To say that The Avengers was one of 2012’s most anticipated movies is a massive understatement. The prospect of seeing several iconic Marvel superheroes together sparked huge interest among fans and general audiences. More crucially, it would serve as the “make or break” moment for Marvel Studios. From the beginning, its films established a future key member of the Avengers and contained references to an emerging universe, often involving cameos from S.H.I.E.L.D.’s Nick Fury (Samuel L. Jackson). That means if The Avengers was a flop, the effort to make Iron Man, Thor, and Captain America: The First Avenger would have been all for nothing.

Fortunately, things worked out in the movie’s favor. Not only is it the highest grossing film of 2012, it has also received universal acclaim. Furthermore, it laid the groundwork for the likes of Spider-Man, Doctor Strange, and the Guardians of the Galaxy to be incorporated in the MCU, of which their movies also garnered critical and commercial success. With other studios such as Warner Bros. and Universal trying to create cinematic universes of their own, The Avengers solidified Marvel Studios as a big influence on mainstream entertainment in the 2010s.

Now that the dust has settled on whether it excels as a pop culture event, we must answer the big question: how does The Avengers hold up on its own merits? As the title suggests, it is primarily an ensemble piece. If previous MCU entries expand upon ideas like Captain America’s heroism or Iron Man’s impact on the weapons industry, this one tackles the idea of what would it be like if those characters were put in the same physical space. In short, the film must live and breathe on the ability for director Joss Whedon’s screenplay to have upbeat characters and balanced character dynamics.

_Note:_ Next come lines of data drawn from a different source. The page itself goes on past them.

DFT results

| Crystal | Functional | Remark | Result | lab value |
|---|---|---|---|---|
| interface between a-Sc0.6B0.4O1.5 and GaN | r2SCAN with hybrid band edges | a learned potential made the glass; this method failed a lab check: barrier for electrons | conduction band offset ΔE_c (positive if lower in GaN) 2.87 eV | - |
| hexagonal Re(0001)/trigonal Ho2O2Se(0001) | r2SCAN+rVV10 with HSE06 band edges | this method failed a lab check: a barrier's change between two metals on one substrate; 4f levels left out | n-type SBH 1.44 eV; p-type SBH 1.52 eV | - |
| hexagonal Mg(0001)/hexagonal LiO(11-20), fit 3 | r2SCAN+rVV10 with HSE06 band edges | this method failed a lab check: a barrier's change between two metals on one substrate | n-type SBH 1.52 eV; p-type SBH 2.84 eV | - |
| BiOI monolayer in contact with Ta(111) | r2SCAN+rVV10 with HSE06 band edges | the sheet didn't stay whole; this method failed a lab check: a barrier's change between two contacts, against spectra | n-type SBH -0.301 eV; p-type SBH 2.36 eV | - |
| α-Ga(001)/orthorhombic BaTiO3(010) | r2SCAN+rVV10 with HSE06 band edges | this method failed a lab check: a barrier's change between two metals on one substrate | n-type SBH 0.141 eV; p-type SBH 3.37 eV | - |
| P42/mnm Ti2N(210) on P312 SrGeTeO6(11-20) | r2SCAN+rVV10 with HSE06 band edges | this method failed a lab check: a barrier's change between two metals on one substrate | n-type SBH 1.56 eV; p-type SBH 3.69 eV | - |
| CaCu5-type ThIr5(10-10)/triclinic HfZrO4(101) [baddeleyite (-101)] | r2SCAN+rVV10 with HSE06 band edges | this method failed a lab check: a barrier's change between two metals on one substrate | n-type SBH 1.29 eV; p-type SBH 4.07 eV | - |
| fcc Ag(100)/tetragonal Si3Ge(210) [diamond structure (310)] | r2SCAN+rVV10 with HSE06 band edges | this method failed a lab check: a barrier's change between two metals on one substrate | n-type SBH 0.571 eV; p-type SBH 0.254 eV | - |
| fcc Cu(100)/tetragonal BaSrTi2O6(110) [perovskite (100)], fit 2 | r2SCAN+rVV10 with HSE06 band edges | this method failed a lab check: a barrier's change between two metals on one substrate | n-type SBH 0.169 eV; p-type SBH 3.14 eV | - |
| HfS2 monolayer in contact with Ir(111) | r2SCAN+rVV10 with HSE06 band edges | this method failed a lab check: a barrier's change between two contacts, against spectra | n-type SBH 0.568 eV; p-type SBH 1.48 eV | - |
| fcc Cu(100)/tetragonal ZnSnAs2(100) | r2SCAN+rVV10 with HSE06 band edges | this method failed a lab check: a barrier's change between two metals on one substrate | n-type SBH 0.394 eV; p-type SBH 0.249 eV | - |
| fcc Al(111)/rhombohedral CdCl2(0001) | r2SCAN+rVV10 with HSE06 band edges | this method failed a lab check: a barrier's change between two metals on one substrate | n-type SBH 0.193 eV; p-type SBH 4.67 eV | - |
| tetragonal Ta2Ni(101)/orthorhombic PbZrO3(100) | r2SCAN+rVV10 with HSE06 band edges | this method failed a lab check: a barrier's change between two metals on one substrate | n-type SBH 1.33 eV; p-type SBH 2.21 eV | - |
| I41md NbAs(001) on P-1 HfZrO4(101) [baddeleyite (-101)] | r2SCAN+rVV10 with HSE06 band edges | this method failed a lab check: a barrier's change between two metals on one substrate | n-type SBH 0.933 eV; p-type SBH 4.44 eV | - |
| Zn on GaP(001) | r2SCAN with HSE06 band edges | this method failed a lab check: a barrier's change between two contacts on one III–V crystal; this method failed a lab check: a barrier's change between two nitrides or other such compounds on Si or Ge | n-type SBH 1.32 eV; p-type SBH 0.919 eV | - |
| fcc Ag(110)/tetragonal ZnGeAs2(110) | r2SCAN+rVV10 with HSE06 band edges | this method failed a lab check: a barrier's change between two metals on one substrate | n-type SBH 0.746 eV; p-type SBH 0.276 eV | - |
| Ag/BeTe(110) Schottky contact | r2SCAN with HSE06 band edges | this method failed a lab check: a barrier's change between two contacts on one III–V crystal; this method failed a lab check: a barrier's change between two nitrides or other such compounds on Si or Ge | n-type SBH 1.88 eV; p-type SBH 0.527 eV | - |
| hexagonal WC(11-20)/orthorhombic Ag3PS4(010) | r2SCAN+rVV10 with HSE06 band edges | this method failed a lab check: a barrier's change between two metals on one substrate | n-type SBH 1.70 eV; p-type SBH 0.592 eV | - |
| HfO2(001) (tetragonal zirconia type)/AgMg(110) interface | r2SCAN+rVV10 with HSE06 band edges | - | n-type SBH 1.20 eV | - |
| cubic ScPd3(100)/tetragonal Na3PaF8(001) | r2SCAN+rVV10 with HSE06 band edges | this method failed a lab check: a barrier's change between two metals on one substrate | n-type SBH 0.196 eV; p-type SBH 6.11 eV | - |
| Fm-3m Au(100) on Ia-3 Dy2O3(110) | r2SCAN+rVV10 with HSE06 band edges | this method failed a lab check: a barrier's change between two metals on one substrate; 4f levels left out | n-type SBH 3.05 eV; p-type SBH 2.44 eV | - |
| Cmcm ScGe(111) on Pmn21 Te2SO7(010) | r2SCAN+rVV10 with HSE06 band edges | this method failed a lab check: a barrier's change between two metals on one substrate | n-type SBH 1.14 eV; p-type SBH 3.69 eV | - |
| Ti(0001) on SrF2(110) (fluorite structure) | r2SCAN+rVV10 with HSE06 band edges | - | n-type SBH 2.22 eV | - |
| Ni2Si/Si(111) Schottky contact | r2SCAN with HSE06 band edges | - | n-type SBH 0.314 eV; p-type SBH 0.805 eV | Ni2Si on Si: Schottky barrier for electrons 0.66 eV (n-type) |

I am delighted to report that the script impressively handles these elements. Whedon has always been one to balance out a large ensemble and inject his own snarky personality into it, and his work in The Avengers is a terrific showcase of that. At no point does it feel like any member is given greater significance than another, even for those like Clint Barton/Hawkeye (Jeremy Renner) who get less screentime with the group. Furthermore, each character has a few moments in which he or she gets to speak in witticisms, from Steve Rogers/Captain America (Chris Evans) stating how his god surely does not dress like a Norse god to Hawkeye talking about how easy it is to infiltrate the Helicarrier with a distraction and an eyeball. Others like Tony Stark/Iron Man (Robert Downey Jr.) and Phil Coulson (Clark Gregg) embody Whedon’s love for witty banter as most of their dialogue consists of sardonic, funny lines.

Most of the characters only go through the “X learns to be in a team with Y and Z” arc, but that is to be expected with a franchise that developed them in solo outings. In particular, the God of Thunder himself, Thor (Chris Hemsworth), ends up as roughly the same person he was when he first appears around the 45-minute mark. Iron Man and Captain America also do not evolve substantially, but Downey Jr. and Evans provide enough humanity in their roles to compensate. Make no mistake, these characters are still engaging here, but that is due to the actors and character work done in previous films. Ultimately, this is more of an observation since the story by Whedon and Zak Penn is primarily interested in developing each Avenger as a team player.


By contrast, we have Natasha Romanoff/Black Widow (Scarlett Johansson) as a truly dynamic character. In Iron Man 2, Black Widow was depicted as a one-dimensional seductive fighter. Here, she is depicted as someone who does anything possible to forget her unpleasant past while still having her moments of seduction and fighting. This added layer is undoubtedly thanks to Whedon’s tradition of including strong female characters in his work, but Johansson deserves credit too for making the character far more emotive in her second appearance in the MCU. Her blunt line deliveries alone provide more insight into the character than anything she did in Iron Man 2.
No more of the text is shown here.